I Have Their Names
But not their stories, their voices, or the lives they lived.

Researching genealogy is deeply satisfying. It connects us to our ancestors through the places they lived, the work they did, and the dates that mark their passage through life: births, baptisms, marriages, the birth of their children, and their deaths or burials.
There is something profoundly moving in tracing these fragments across centuries, piecing together lives from parish registers, census returns, and faded archival records.
Yet this process is also painstaking. I have spent countless hours, sometimes days, searching for one elusive individual, deciphering faded handwriting, and making careful guesses at names half lost to time. Still, every minute feels worthwhile, because each discovery brings me closer to those who came before me.
What I find far more unsettling is the silence surrounding the women in my family line. The voices of my grandmothers are almost absent from the historical record. They survive as little more than names attached to fathers, husbands, and children, with scarcely any trace of their own individual lives. These women carried families, shaped generations, and ultimately made my own existence possible yet history has left them voiceless.
It is that absence that compels me most; I want not only to find them, but to give them back the presence they were denied.
Recently, I came across an account of “The Mining Districts of Alston Moor, Weardale and Teesdale in Cumberland and Durham (1833) by Thomas Sopwith. His description of Teesdale women made me smile and squirm in equal measure, shaped as it is by the paternal lens of his time. Yet I was also struck by a quiet gratitude that he noticed them at all.
“The farms in High Teesdale are chiefly occupied by miners, and however rustic the outside of their dwellings, the interior not unfrequently presents an admirable specimen of neatness, cleanliness, and order. The strength of activity of the hardy race of men who inhabit them are often equalled by kindness of disposition; and no one who has experienced their civilities can readily forget them, or attribute them to any other source than a well-meaning mind. As to women, as Ledyard says, they every where were kind and attentive. In this district they are remarkably so. If it be pleasing to contemplate excellence in works of fiction, it is still more refreshing and instructive to witness it in real life. A comely matron presiding in a humble but clean and neat abode, - the mother of blooming and athletic children, - a form and countenance retaining much of the grace and vivacity of youth, - a ready smile at one bespeaking a hospitable welcome and a cheerful mind,--- manners free from awkwardness on one hand, and from forwardness on the other, and apparently regulated by the influence of real kindness and genuine good sense. Such is a rapid sketch of female character, drawn in the lonely wilds of Teesdale, and by the fidelity if the portrait was approved at the time by other and more competent judges than the artist.”

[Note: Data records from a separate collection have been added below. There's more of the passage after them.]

Co4HfZrSiGe3 (space group Amm2); GGA-PBE; electronic DOS in a window of about ±0.4 eV centered on the Fermi energy 0.693 states/eV per atom; energy relative to the composition-weighted average of Co4HfZrSi4 and Co4HfZrGe4 in their Cmmm forms 1.237 meV/atom
hexagonal YNi5 (space group P6/mmm); GGA-PBE; electronic DOS in a window of about ±0.4 eV centered on the Fermi energy 1.103 states/eV per atom; spin polarisation in the vicinity of the Fermi level -38.25 %; maximum local spin moment 0.374 μB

Calculated properties

| crystal | symmetry | case | method | result |
|---|---|---|---|---|
| NiCl2 | P63mc, No. 186 | freestanding sheet, number of layers: 2 | r2SCAN+rVV10 | avg. NN distance r_NN 2.389 Å; height difference Δz between the highest and lowest atoms 8.384 Å; avg. interlayer spacing 5.742 Å |
| BaFeSi3 | - | (100) film, about 8 Å thick (on the ordered crystal's own axes), with Ni for the outermost Fe | PBEsol | avg. NN distance r_NN 2.473 Å; height difference Δz between the highest and lowest atoms 6.875 Å; substituent–host nearest-neighbor distance in the film 2.271 Å |
| ScNiC2 | P4/nmm, No. 129 | (100)-oriented surface, 10.0 Å thick layer | r2SCAN | avg. NN distance r_NN 1.739 Å; distance between the top and bottom atomic planes of the slab 8.404 Å; min. internuclear distance 1.310 Å |
| CuIn2Sn2 | C2/c, No. 15 | (110)-oriented surface, 11.2 Å thick layer | PBEsol | avg. NN distance r_NN 2.636 Å; distance between the top and bottom atomic planes of the slab 10.05 Å; min. internuclear distance 2.580 Å |
| MgHgI2 | R-3m, No. 166 | (11-20)-oriented surface, 12.3 Å thick layer | r2SCAN | avg. NN distance r_NN 2.918 Å; distance between the top and bottom atomic planes of the slab 10.93 Å; min. internuclear distance 2.705 Å |
| Cs3Cl2Br | P-3m1 | (10-10) surface, 12.8 Å film | HSE06 | avg. NN distance r_NN 3.347 Å; distance between the top and bottom atomic planes of the slab 11.26 Å; min. internuclear distance 3.230 Å |
| MoCo2 | Cmcm, No. 63 | (001)-oriented surface, 10.2 Å thick layer | PBEsol | avg. NN distance r_NN 2.457 Å; distance between the top and bottom atomic planes of the slab 8.160 Å; min. internuclear distance 2.438 Å |
| Ti2Rh3 | - | (001)-oriented slab, about 8 Å thick, with iridium in place of the outermost rhodium | PBEsol | avg. NN distance r_NN 2.557 Å; height difference Δz between the highest and lowest atoms 5.673 Å; substituent–host nearest-neighbor distance in the film 2.515 Å |
| CaLaPdAu | F-43m | (110) surface, 12.7 Å film | r2SCAN | avg. NN distance r_NN 2.999 Å; distance between the top and bottom atomic planes of the slab 10.46 Å; min. internuclear distance 2.872 Å |
| Ca2SnSe4 | Pbam, No. 55 | (010)-oriented surface, 17.5 Å thick layer | HSE06 | avg. NN distance r_NN 2.744 Å; distance between the top and bottom atomic planes of the slab 16.85 Å; min. internuclear distance 2.599 Å |
| La3RhAu | - | (110)-oriented slab, ≈12-Å-thick layer with the outermost La substituted by Y, indices in the ordered crystal's lattice basis | PBEsol | avg. NN distance r_NN 2.783 Å; height difference Δz between the highest and lowest atoms 9.825 Å; substituent–host nearest-neighbor distance in the film 2.644 Å |
| Cd5Se3Te2 | I-4m2, No. 119 | (100)-oriented surface, 4.4 Å thick layer | HSE06 | avg. NN distance r_NN 2.620 Å; distance between the top and bottom atomic planes of the slab 2.935 Å; min. internuclear distance 2.571 Å |
| ZrSn3Se6Te2 | P1, No. 1 | - | rev-vdW-DF2 | avg. NN distance r_NN 2.748 Å; a-axis lattice constant 6.903 Å; cell parameter along the b axis 7.391 Å; unit-cell edge length c 7.426 Å; mean bond length at the Sn site for 6-fold coordination 2.836 Å |
| LaAlO3 | C2/c | (001) surface, 11.3 Å film | r2SCAN | avg. NN distance r_NN 1.872 Å; distance between the top and bottom atomic planes of the slab 10.16 Å; min. internuclear distance 1.743 Å |
| RbBi2Br7 | P-1 | (110) surface, 12.7 Å film | PBEsol | avg. NN distance r_NN 2.792 Å; distance between the top and bottom atomic planes of the slab 13.42 Å; min. internuclear distance 2.564 Å |
| USi | Pnma, No. 62 | (010)-oriented surface, 5.2 Å thick layer | PBEsol | avg. NN distance r_NN 2.468 Å; distance between the top and bottom atomic planes of the slab 3.823 Å; min. internuclear distance 2.401 Å |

{"formula": "TlPtPO6", "sg": "P312", "xc": "r2SCAN", "formation energy [eV per atom]": -1.26}
{"formula": "C18H4Cl4As4S4", "sg": "P-1, triclinic", "case": "ε_[001] = +3%, uniaxial", "xc": "PET-OMat-S+D3(BJ) (machine-learned potential)", "energy relative to the unstrained cell [meV/atom]": 1.495, "uniaxial stress, positive in tension [GPa]": 1.105}
{"formula": "MoTaS4", "sg": "P-6m2, hexagonal", "xc": "r²SCAN+rVV10", "lattice constant a [Å]": 3.254, "lattice constant c [Å]": 12.33, "density [g/cm³]": 5.950, "mean distance to the nearest neighbour [Å]": 2.437, "shortest distance from Mo to its first shell of neighbours [Å]": 2.422, "longest distance from Mo to its first shell of neighbours [Å]": 2.422}
{"formula": "HfCr4In3", "sg": "P4/mmm", "xc": "PBEsol+SOC", "density of states within about 0.2 eV of the Fermi level [states/eV per atom]": 0.697, "largest spin moment on one atom [μB]": 2.879, "largest orbital moment on one atom, in size [μB]": 0.066}
{"formula": "MoPd7Pt", "sg": "Imm2, orthorhombic", "xc": "r2SCAN", "volume [Å³ per atom]": 15.0}
{"formula": "Rb2InH5", "sg": "P4/mmm", "case": "on the lattice of K2InH5", "xc": "LDA", "calculated band gap [eV]": 0.89}
{"formula": "ordered Sr0.5Ca0.5O", "sg": "R-3m, rhombohedral", "case": "(0001) biaxial strain, ε∥ = +2%, ε⊥ = 0", "xc": "TASK", "hole mass (harmonic mean over directions) [m_e]": 1.102}
{"formula": "MgGeZn4O6", "sg": "P3", "xc": "PBEsol", "formation energy [eV per atom]": -1.59}
{"formula": "Zr4IrPdP2", "sg": "Pm, monoclinic", "xc": "r2SCAN", "formation energy [eV per atom]": -1.15}
{"formula": "Sc3Ta2N5O2", "sg": "I4/mmm, tetragonal", "xc": "HSE06", "calculated band gap [eV]": 0.74}
{"formula": "SnGeTe3", "sg": "P-31m, trigonal", "case": "(0001)-plane biaxial strain: -1%", "xc": "r²SCAN+rVV10", "lattice constant a [Å]": 7.093, "lattice constant c [Å]": 7.231, "density [g/cm³]": 6.052, "mean distance to the nearest neighbour [Å]": 2.649, "shortest distance from Sn to its first shell of neighbours [Å]": 3.076, "longest distance from Sn to its first shell of neighbours [Å]": 3.076}
{"formula": "SrMg2PbTe4", "sg": "P2/m", "xc": "TASK", "hole mass (harmonic mean over directions) [m_e]": 0.478}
DFT results

SrSiO3 [Pm-3m]
functional: HSE
formation energy per atom: -2.8 eV atom⁻¹
experimental value: SrSiO3 (C2/c): formation enthalpy = -1633.9 kJ/mol (298 K)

CrAl7 (space group Fm-3m) was studied in LDA, where its DOS within ~0.4 eV of E_F equals 0.526 states/eV per atom, its spin polarisation of the electronic states near the Fermi level equals -4.64 % and its max. atomic spin moment m_s equals 2.537 μ_B.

crystal  symmetry  method  result
LiLuW2O8  P2/c  DFT-r2SCAN  density 7.89 g/cm³; energy above competing phases -25 meV/atom; cohesive energy 6.45 eV/atom
La12Bi3NbO28  C2/m  r2SCANh  volume 15.7 Å³/atom
Na15AgPt8H16F64  C2  DFT-r2SCAN  formation energy -2.08 eV/atom
D019 Fe3Ga  P63/mmc  DFT-r2SCAN  net magnetic moment 1.84 μB/atom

## Si3Ge (P-4m2) with P on 2.08% of the Si sites (7.5×10²⁰ cm⁻³), ordered alloy, periodic array of neutral dopants, site beside 4 Si, at the undoped r2SCAN lattice, site symmetry -42m, no spin-orbit coupling
HSE06 on r2SCAN geometries results
remark: not checked against measurements; another form is close in energy, and other methods may prefer it
energy of the conduction valley at 0.33 of the way from Γ to Z relative to the band edge (undoped host): 0.179 eV
change on doping in the energy of the conduction valley at 0.33 of the way from Γ to Z relative to the band edge: -0.030 eV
Calculated properties

Cu5Au5Zn2 in C2/m by r²SCAN → real part of the dielectric function at 633 nm -13, imaginary part of the dielectric constant at a wavelength of 633 nm 6.1
MgAgAsO$_{4}$ in I$\bar{4}$ by r²SCAN → V$_{zz}$(Ag) 6.40 ×10²¹ V/m², asymmetry parameter η of the Ag EFG tensor 0.00, V$_{zz}$(Mg) 0.75 ×10²¹ V/m², asymmetry parameter η of the Mg EFG tensor 0.00, size of the Mg NMR quadrupolar coupling C$_{Q}$ 3.62 MHz, maximum magnesium nuclear quadrupole resonance (NQR) frequency 1.09 MHz
InCu$_{3}$Sc$_{4}$ in R$\bar{3}$m by r²SCAN → shear modulus of elasticity 38.0 GPa, Young's modulus 99.7 GPa, Poisson ratio (ν) 0.31, ρ$_{calc}$ 5.49 g/cm^3, bulk modulus (K) 88.7 GPa, universal elastic anisotropy index 0.76
Cs3KMg2Cl8 in P-3m1 by r²SCAN+rVV10 → mean Bader charge on cesium atoms 0.89 e, mean Bader charge on potassium atoms 0.84 e, mean Bader charge on magnesium atoms 1.72 e, mean Bader charge on chlorine atoms -0.87 e
SnK$_{2}$S$_{6}$O$_{21}$ in P$\bar{3}$ by r²SCAN → m$_{h}$* (ab plane) 46 m_0
MnKP$_{2}$Se$_{7}$ in P1 by r²SCAN+rVV10 → μ_0M_s 0.16 T, spin polarisation P(E$_{F}$) 100 %
BiTe$_{2}$Br$_{4}$ in P$\bar{1}$ by r²SCAN+rVV10 → shear modulus of elasticity 5.2 GPa, Young's modulus 14.1 GPa, Poisson ratio (ν) 0.36, ρ$_{calc}$ 5.29 g/cm^3, bulk modulus (K) 16.8 GPa, universal elastic anisotropy index 1.3
Nd$_{6}$Si$_{4}$S$_{17}$ in P$\bar{1}$ by r²SCAN → volume 23.4 Å^3/atom
U$_{3}$LiK$_{3}$S$_{8}$ in R$\bar{3}$m by r²SCAN+rVV10 → valence-band effective DOS at 300 K 5.7e+20 per cm³, E(VB) − E(VB−1) in the spin channel of the valence-band maximum 0.00 eV, energy offset to the valence-band maximum of the other spin channel 1.39 eV
PdY$_{3}$Ge$_{2}$ in Pnma by r²SCAN → mean Bader charge on yttrium atoms 1.60 e, mean Bader charge on palladium atoms -1.34 e, mean Bader charge on germanium atoms -1.74 e
ZnNiCa$_{2}$ in R3m by r²SCAN+rVV10 → resistivity × MFP, worst axis 15.9 ×10⁻¹⁶ Ω m²
TiRu$_{2}$Si in P4/mmm by r²SCAN → V$_{zz}$(Ru) -3.48 ×10²¹ V/m², asymmetry parameter η of the Ru EFG tensor 0.54, size of the Ru NMR quadrupolar coupling C$_{Q}$ 38.7 MHz, maximum ruthenium nuclear quadrupole resonance (NQR) frequency 11.1 MHz, V$_{zz}$(Ti) -2.15 ×10²¹ V/m², asymmetry parameter η of the Ti EFG tensor 0.00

{"compound": "cubic indium sesquioxide", "system": "N–Si defect pair (N_O–Si_In), charge +1, spin 1/2, on the In site with 6 O at a mean 2.19 Å, about C1 symmetry, nucleus: In with 1 N at 2.12 Å and 4 O at 2.17 to 2.22 Å, 2.12 Å from the atom with the most spin", "method": "PBEsol on HSE06 geometries", "remark": "this charge is never the stable one; the sign means little, as η is near 1", "quadrupole coupling eQVzz/h of ¹¹⁵In [MHz]": 289}
{"compound": "InGaZnO4 (indium gallium zinc oxide)", "space_group": "No. 10", "system": "In-site vacancy, Ga and Zn ordered in rows, charge -1, spin 1, on the In site with 6 O at a mean 2.19 Å, about C2h symmetry, nucleus: In with 6 O at 2.12 to 2.28 Å, 3.98 Å from the atom with the most spin, mean of 2 alike", "method": "hybrid DFT (HSE06)", "remark": "this charge is never the stable one", "quadrupole coupling eQVzz/h of ¹¹⁵In [MHz]": -135, "field-gradient asymmetry η": 0.46, "net spin on the atom (in its Voronoi cell) [electrons]": 0.000}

Simulation summary

ordered AlP0.5As0.5 (space group C2) | MS2 (remark: doubtful: it includes the strain energy of another functional's geometry) | formation energy per atom: -0.7 eV per atom
intermetallic TbMn2GaAl2 (space group Cmcm) | PBE | formation energy per atom: -0.2 eV per atom
Pb3SnTi2O9 (lead tin titanium oxide) (space group Cmmm) | PBEsol | formation energy per atom: -2.1 eV per atom
GeCO4 (space group P4/nbm) | LDA (remark: doubtful: it includes the strain energy of another functional's geometry) | formation energy per atom: -1.0 eV per atom
EuGa2As2 (space group P2/m) | PBE+U | formation energy per atom: -0.6 eV per atom
ordered HfS1.5Se0.5, 2D slab | PET-MAD-S 1.6 (machine-learned potential) | formation energy per atom: -1.7 eV per atom
Zr5C2N3 (space group C2/m) | PBE | formation energy per atom: -1.5 eV per atom
TiMoSeTe3 (space group P3m1) | rev-vdW-DF2 | formation energy per atom: -0.5 eV per atom
AgFeF4 (silver iron fluoride) (space group P21/c) | PBE+U | formation energy per atom: -2.2 eV per atom
Sn2C5Si (space group R3m) | PW91 | formation energy per atom: 1.1 eV per atom
SnPb3SSe2Te (space group Fmm2) | PET-OMat-S (machine-learned potential) | formation energy per atom: -0.5 eV per atom
RuCoIr2Si8 (ruthenium cobalt iridium silicide) (space group P2/m) | PBE | formation energy per atom: -0.4 eV per atom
First-principles data

At the GFN1-xTB (tight binding) level, TaNb10 (C2/m) shows a volume of 18.8 Å³ per atom.
At the hybrid DFT (HSE06) level, ilmenite CdSnO3 (-2.4% uniaxial deformation along [1-100]) shows a calculated smallest direct gap of 2.889 eV, an energy relative to the unstrained cell of 4.319 meV/atom and a uniaxial stress, positive in tension of -4.395 GPa. Experimentally, unstrained CdSnO3 (ilmenite, R-3) has a band gap of 3.07 eV.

First-principles data

When the gas-phase dissociative ionization e⁻ + InCl2(OCH2CF3) → InCl(OCH2CF3)⁺ + Cl + 2 e⁻ is calculated with ωB97M-V//ωB97X-D3(BJ) (remark: not checked against measurements), the 0 K thermochemical threshold energy is 11.45 eV.
We ran TASK on a Si dangling bond (backed by three Si, a centre of the Pb family) near the interface of SiO2 on Si(001) (model 2) (1.3 Å into the Si from interface 2) (remark: one site in one model; the same calculation in HSE06 failed its lab check) and found that its effective correlation energy U_eff at charge state 0 is 1.06 eV.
DFT results

Task: estimate the PBEsol ΔSCF on r2SCAN+rVV10 geometries result for an O atom (in HO2; bonded to O, and to 2 Hf of the surface) of reacted H2O2 (split into HO2 (on Hf) and H (on O)) on bare monoclinic HfO2(-111) (coverage 0.76 per nm²) (remark: its lab check passed, but had no case like this; other products may be lower; less sure, as electrons probably drifted into a level that the hole pulls down).
Answer: O 1s binding energy (referenced to the vacuum level of the adsorbate-free surface, calibrated to one measured line) 537.45 eV and EB(O 1s) − EB(substrate O 1s) 1.80 eV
Computed values

[r²SCAN] H-type lanthanum disilicate (#2), (100) facet, O termination above Si, O, LaO, La, 6 O, LaSi, 2 Si and O, from the bulk band edges: ionization potential (IP) = 7.4 eV
[r²SCAN with HSE06 band edges] kesterite Cu2BeSnSe4, H interstitial defect: FWHM at room temperature of the luminescence from hole capture by a centre of charge -1 = 0.22 eV
[HSE] barium oxide (#194), (10-10) facet, BaO termination above BaO, from the bulk band edges: electron affinity (EA) = 0.2 eV [experiment: BaO (Fm-3m): electron affinity 1 eV]
[r²SCAN] Sc3IrC4 (#71), (100) facet, Sc3IrC4 termination above Sc3IrC4: tensile surface stress τ averaged over in-plane directions = 0.6 N/m
[r²SCAN] LaAg2 (#74), (011) facet, Ag termination above LaAg: Δz of surface Ag (positive away from the slab center) = -0.23 angstrom
[r²SCAN with HSE06 band edges] Sr4O(SeO3)Se2 (#6), H interstitial defect: number of singly occupied orbitals in the +1 charge state = 0.00, number of singly occupied orbitals in the 0 charge state = 1, number of singly occupied orbitals in the -1 charge state = 0.00
[r²SCAN] wurtz-stannite Cu2HgSiS4, neutral S monovacancy, lattice site 2a (0 0.71 0.66), μ_S at the S-rich limit: formation energy without structural relaxation = 3.52 eV, change in net magnetic moment = 0.0 μB
[r²SCAN] TiBi2 (#70), (111) facet, Bi termination above 2 Bi: tensile surface stress τ averaged over in-plane directions = 1.6 N/m
[r²SCAN+rVV10 with HSE06 band edges] Cd2ZnSe3 (#44), Zn monovacancy: (-/2-) charge transition level above the VBM = 0.87 eV, (-/2-) charge transition level below the CBM = 0.84 eV
[r²SCAN] Y2Au2In (#127), (110) facet, a half layer of In termination above Y: surface energy σ = 1.2 J m⁻²
[HSE] Al2SnTe (#122), (110) facet, Al2SnTe termination above Al2SnTe, from the bulk band edges: ionization potential (IP) = 5.0 eV
[DD-RSH-CAM] K4GeSe4 (#218), Se monovacancy, 24i site at (0.1, 0.35, 0.61) (remark: further charges may be stable): (2+/+) charge transition level above the VBM = 1.50 eV, (2+/+) charge transition level below the CBM = 2.93 eV, (+/0) charge transition level above the VBM = 2.01 eV, (+/0) charge transition level below the CBM = 2.42 eV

Crystal; Symmetry; Functional; ε(0); measured
antiperovskite BiCa3N; -; r²SCANh; 22.6; -
N3TaZn2; Cmc2_1; hybrid DFT (HSE06); 11.8; -
Ni4O8Sr; R-3m; r²SCAN+U, with HSE06's ε∞; 10.0; -
Mn2O5V; C2/c; r²SCAN+U, with PBEsol+U's ε∞; 16.4; -
LuAsO4; I41/amd; DFT (r2SCAN); 9.6; -
GaLuO4Zn; P2/m; r²SCANh; 12.6; -
MgO5Zr2; Cmcm; DFT (r2SCAN); 13.2; -
HgIn2Se4; I-4; r²SCAN+rVV10; 12.6; -
Ga2HgSe2; R-3m; r²SCAN+D4; 8.9; -
Mn9O16Zn3; P-4m2; r²SCAN+rVV10, with HSE06's ε∞; 11.1; -
Cd3MgTe4; Amm2; r²SCANh; 9.4; -
beta-Gd2Mo3O12; P-42_1m; r²SCAN, with HSE06's ε∞; 8.4; Gd2Mo3O12 (Pba2): static permittivity 9.5 (298 K, constant strain (clamped), at 1 kHz)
Computed values

GGA-PBE gives monoclinic As2 Ga4 P1 Sb1 (Cm, no. 8) a volume of 24.4 Å³/atom. SevenNet-0+D3(BJ) (machine-learned potential) gives monoclinic Cd1 Hg5 Se6 (Pm, no. 6) a volume of 29.5 Å³/atom. GGA-PBE gives cubic Gd1 Tl3 (Pm-3m, no. 221) a volume of 27.8 Å³/atom. Measurements on it find a volume of 25.79 Å³/atom (diffraction). EAM (force field) gives orthorhombic Fe1 Ni1 Pd1 (Imm2, no. 44) a volume of 12.6 Å³/atom. PET-OMat-S (machine-learned potential) predicts that tetragonal N1 Ti2 (I4_1/amd, no. 141) has a volume of 12.8 Å³/atom. When it is measured, the volume is 12.58 Å³/atom (diffraction). PET-OMAD-S+D3(BJ) (machine-learned potential) predicts that 3R-WS2 (R3m) has a volume of 16.5 Å³/atom. Measurements on WS2 (R3m) find a volume of 17.74 Å³/atom (diffraction). LDA predicts that Au3In (Pmmn) has a volume of 17.6 Å³/atom. In experiments on it, the volume is 17.98 Å³/atom (diffraction). PET-OMAD-S (machine-learned potential) gives Heusler CuAuZn2 a volume of 13.9 Å³/atom. Measurements on it find a volume of 14.38 Å³/atom (diffraction). PET-OMAD-S (machine-learned potential) gives B2NP (R3m) a volume of 8.7 Å³/atom. r²SCAN predicts that Hf4Sn2SiGeO16 (P-4m2) has a volume of 12.1 Å³/atom. Tersoff (force field) predicts that cubic Ge7 Si1 (P-43m, no. 215) has a volume of 22.3 Å³/atom. GGA-PBE gives triclinic Hf2 S7 Se1 Sn2 (P1, no. 1) a volume of 21.4 Å³/atom.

Computed values

formula	symmetry	functional	result
Zn2ZrO4	Imma	r2SCAN meta-GGA	E_f -2.43 eV per atom
Mg2Pb3S3Se2	R-3m	optB88-vdW	calculated energy band gap 0.62 eV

Calculated properties

r2SCAN+rVV10 predicts that RbIn3 in P4/nmm has a formation energy from the elements of -0.22 eV atom⁻¹.
HSE06+D3 predicts that AgHg3Te3I in #8 has a computed energy band gap of 0.50 eV.
HSE06 hybrid DFT predicts that lithium antimonate in #161 has a formation energy from the elements of -1.68 eV atom⁻¹.
HSE06 hybrid DFT predicts that TlYSe2 in #166 has a computed minimum direct band gap of 2.58 eV.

Calculated properties

Task: estimate the r2SCAN result for the (10-10) surface of Mn3WO6 (R-3).
Answer: E_surf 1.07 J m⁻²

{"formula": "AuAsS2", "sg": "Pm", "xc": "SevenNet-l3i5+D3(BJ) (machine-learned potential)", "remark": "doubtful: it relaxed to a cell whose proportions differ from the given one's by over 8%", "bulk modulus [GPa]": 23}
{"formula": "AlIrMo₆", "sg": "P4/mmm", "xc": "DFT (PBEsol)", "bulk modulus [GPa]": 266}
{"formula": "BaSr2Mg", "sg": "Fm-3m", "xc": "DFT (PBEsol)", "bulk modulus [GPa]": 14}
{"formula": "GaAgZnCa", "sg": "F4̄3m", "xc": "DFT (PBEsol)", "bulk modulus [GPa]": 60}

Simulation summary

ordered Ga0.5Al0.5 (10-10) surface in R-3m, rhombohedral, 6.7 Å thick film
functional: RPBE
theoretical bandgap energy: 0.00 eV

Through social history, I find myself trying to fill in the spaces between what is recorded and what is felt. To imagine lives that were lived fully, even if they were only partially written down. That is the real work, not just to find them, but to recognise them.
If I were to meet Thomas Sopwith today, I would thank him for noticing them and then gently remind him that they were more than what he chose to see.
I did consider writing out the names of my female ancestors’ generation after generation, and I can as I have them, but then I paused. Because those names are not truly their own. They are the names of their fathers, carried forward, and later replaced by the names of their husbands. This is the gap I find myself drawn to, not just to trace them, but to wonder they were beyond the names they were given.

This really captures a tension that sits at the heart of genealogy, the difference between knowing of someone and actually knowing them. The part about inherited names is especially powerful, because it shows how even identity itself was often recorded through someone else. It makes the act of researching them feel less like collecting facts and more like an attempt to restore something that was never fully written down in the first place.
I enjoyed this article — something is very gratifying about discovering and seeking to know those who came before us.